**Extract to read:**
====

From readme: I am not CONVINCED that a linker is the best way to handle things. This has implications on things like distributing libraries, defining ABI's, using DLL's, and parallelizing the compiler itself. No solid thoughts here yet, but it is an area worth thinking about. Rust, C, Go and Swift present different points in this area to look at.
Semi-related: #8 , since it looks at "why modules and compilation units" a bit.
For reference, it looks like Zig, like Rust, does a whole project as a single compilation unit. This post and the attached video suggest that Zig is also experimenting with re-thinking the traditional linker pipeline. It's pretty cool.
https://lobste.rs/s/mxwit7/link_time_optimisation_lto has some interesting conversations. It's pretty clear to me by now that the traditional 1970's linking model can be certainly be improved.

====

**Exercise requirements:** In the thread on linkers, which four languages does the readme quote name as presenting different points to look at?

**Data segment:**
====

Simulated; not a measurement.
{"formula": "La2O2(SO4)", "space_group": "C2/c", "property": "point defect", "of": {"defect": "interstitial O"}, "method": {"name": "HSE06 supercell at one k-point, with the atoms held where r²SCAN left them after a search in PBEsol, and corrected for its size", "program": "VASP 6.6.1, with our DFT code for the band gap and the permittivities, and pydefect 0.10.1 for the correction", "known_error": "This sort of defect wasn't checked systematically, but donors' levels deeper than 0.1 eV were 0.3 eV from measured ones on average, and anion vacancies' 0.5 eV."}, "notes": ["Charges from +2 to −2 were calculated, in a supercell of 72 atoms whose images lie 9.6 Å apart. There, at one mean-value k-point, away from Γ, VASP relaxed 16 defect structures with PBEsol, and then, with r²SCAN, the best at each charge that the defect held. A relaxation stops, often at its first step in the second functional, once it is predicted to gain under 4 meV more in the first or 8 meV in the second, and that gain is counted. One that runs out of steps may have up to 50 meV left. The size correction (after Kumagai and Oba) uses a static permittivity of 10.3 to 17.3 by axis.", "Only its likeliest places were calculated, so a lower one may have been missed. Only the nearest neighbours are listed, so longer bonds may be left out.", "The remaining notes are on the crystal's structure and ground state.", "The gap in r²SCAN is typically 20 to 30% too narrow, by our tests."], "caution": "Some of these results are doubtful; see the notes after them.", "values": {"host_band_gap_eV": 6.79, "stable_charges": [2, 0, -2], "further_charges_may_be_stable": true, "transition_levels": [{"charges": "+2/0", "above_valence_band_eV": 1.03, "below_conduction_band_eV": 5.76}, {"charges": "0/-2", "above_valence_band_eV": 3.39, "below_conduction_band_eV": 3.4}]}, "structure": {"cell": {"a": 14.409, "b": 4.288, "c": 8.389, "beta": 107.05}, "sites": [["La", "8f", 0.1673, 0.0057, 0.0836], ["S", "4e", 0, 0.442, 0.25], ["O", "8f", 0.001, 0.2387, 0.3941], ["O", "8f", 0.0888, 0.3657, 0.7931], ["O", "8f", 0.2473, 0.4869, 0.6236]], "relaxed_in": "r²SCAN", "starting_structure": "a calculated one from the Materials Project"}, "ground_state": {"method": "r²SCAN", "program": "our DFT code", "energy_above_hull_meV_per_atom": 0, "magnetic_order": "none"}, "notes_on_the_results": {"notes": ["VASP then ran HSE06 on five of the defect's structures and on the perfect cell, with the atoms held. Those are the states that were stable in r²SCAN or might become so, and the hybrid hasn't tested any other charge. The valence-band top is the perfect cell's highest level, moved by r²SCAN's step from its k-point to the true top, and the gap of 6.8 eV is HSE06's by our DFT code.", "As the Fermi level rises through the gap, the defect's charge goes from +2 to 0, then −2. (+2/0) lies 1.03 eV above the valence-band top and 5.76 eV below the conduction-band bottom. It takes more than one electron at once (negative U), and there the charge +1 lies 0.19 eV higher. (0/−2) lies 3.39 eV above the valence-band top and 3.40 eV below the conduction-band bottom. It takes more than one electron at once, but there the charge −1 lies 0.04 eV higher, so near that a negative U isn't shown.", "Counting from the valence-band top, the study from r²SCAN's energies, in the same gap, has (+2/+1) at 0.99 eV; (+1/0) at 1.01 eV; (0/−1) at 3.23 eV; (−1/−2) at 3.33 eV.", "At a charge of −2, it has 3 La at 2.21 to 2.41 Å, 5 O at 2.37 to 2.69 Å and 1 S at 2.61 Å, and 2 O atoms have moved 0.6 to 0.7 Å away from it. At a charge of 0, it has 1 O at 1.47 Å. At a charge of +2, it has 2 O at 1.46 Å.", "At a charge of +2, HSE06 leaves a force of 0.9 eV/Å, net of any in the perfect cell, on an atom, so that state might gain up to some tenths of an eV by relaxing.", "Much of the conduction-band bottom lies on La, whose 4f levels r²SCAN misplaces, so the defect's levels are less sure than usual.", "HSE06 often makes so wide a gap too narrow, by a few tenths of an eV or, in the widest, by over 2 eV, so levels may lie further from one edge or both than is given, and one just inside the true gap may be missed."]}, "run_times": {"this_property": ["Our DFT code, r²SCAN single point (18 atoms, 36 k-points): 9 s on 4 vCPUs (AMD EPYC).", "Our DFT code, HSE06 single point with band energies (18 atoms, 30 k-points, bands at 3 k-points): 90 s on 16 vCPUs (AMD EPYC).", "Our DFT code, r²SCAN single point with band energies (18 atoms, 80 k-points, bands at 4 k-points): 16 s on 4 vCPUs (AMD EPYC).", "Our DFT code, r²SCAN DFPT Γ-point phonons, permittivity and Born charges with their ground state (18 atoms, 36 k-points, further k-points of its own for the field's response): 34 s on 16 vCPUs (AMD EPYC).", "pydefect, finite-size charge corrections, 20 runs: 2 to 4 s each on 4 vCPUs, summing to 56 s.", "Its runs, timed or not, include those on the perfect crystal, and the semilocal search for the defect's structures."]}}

====

**Task result:** Rust, C, Go and Swift.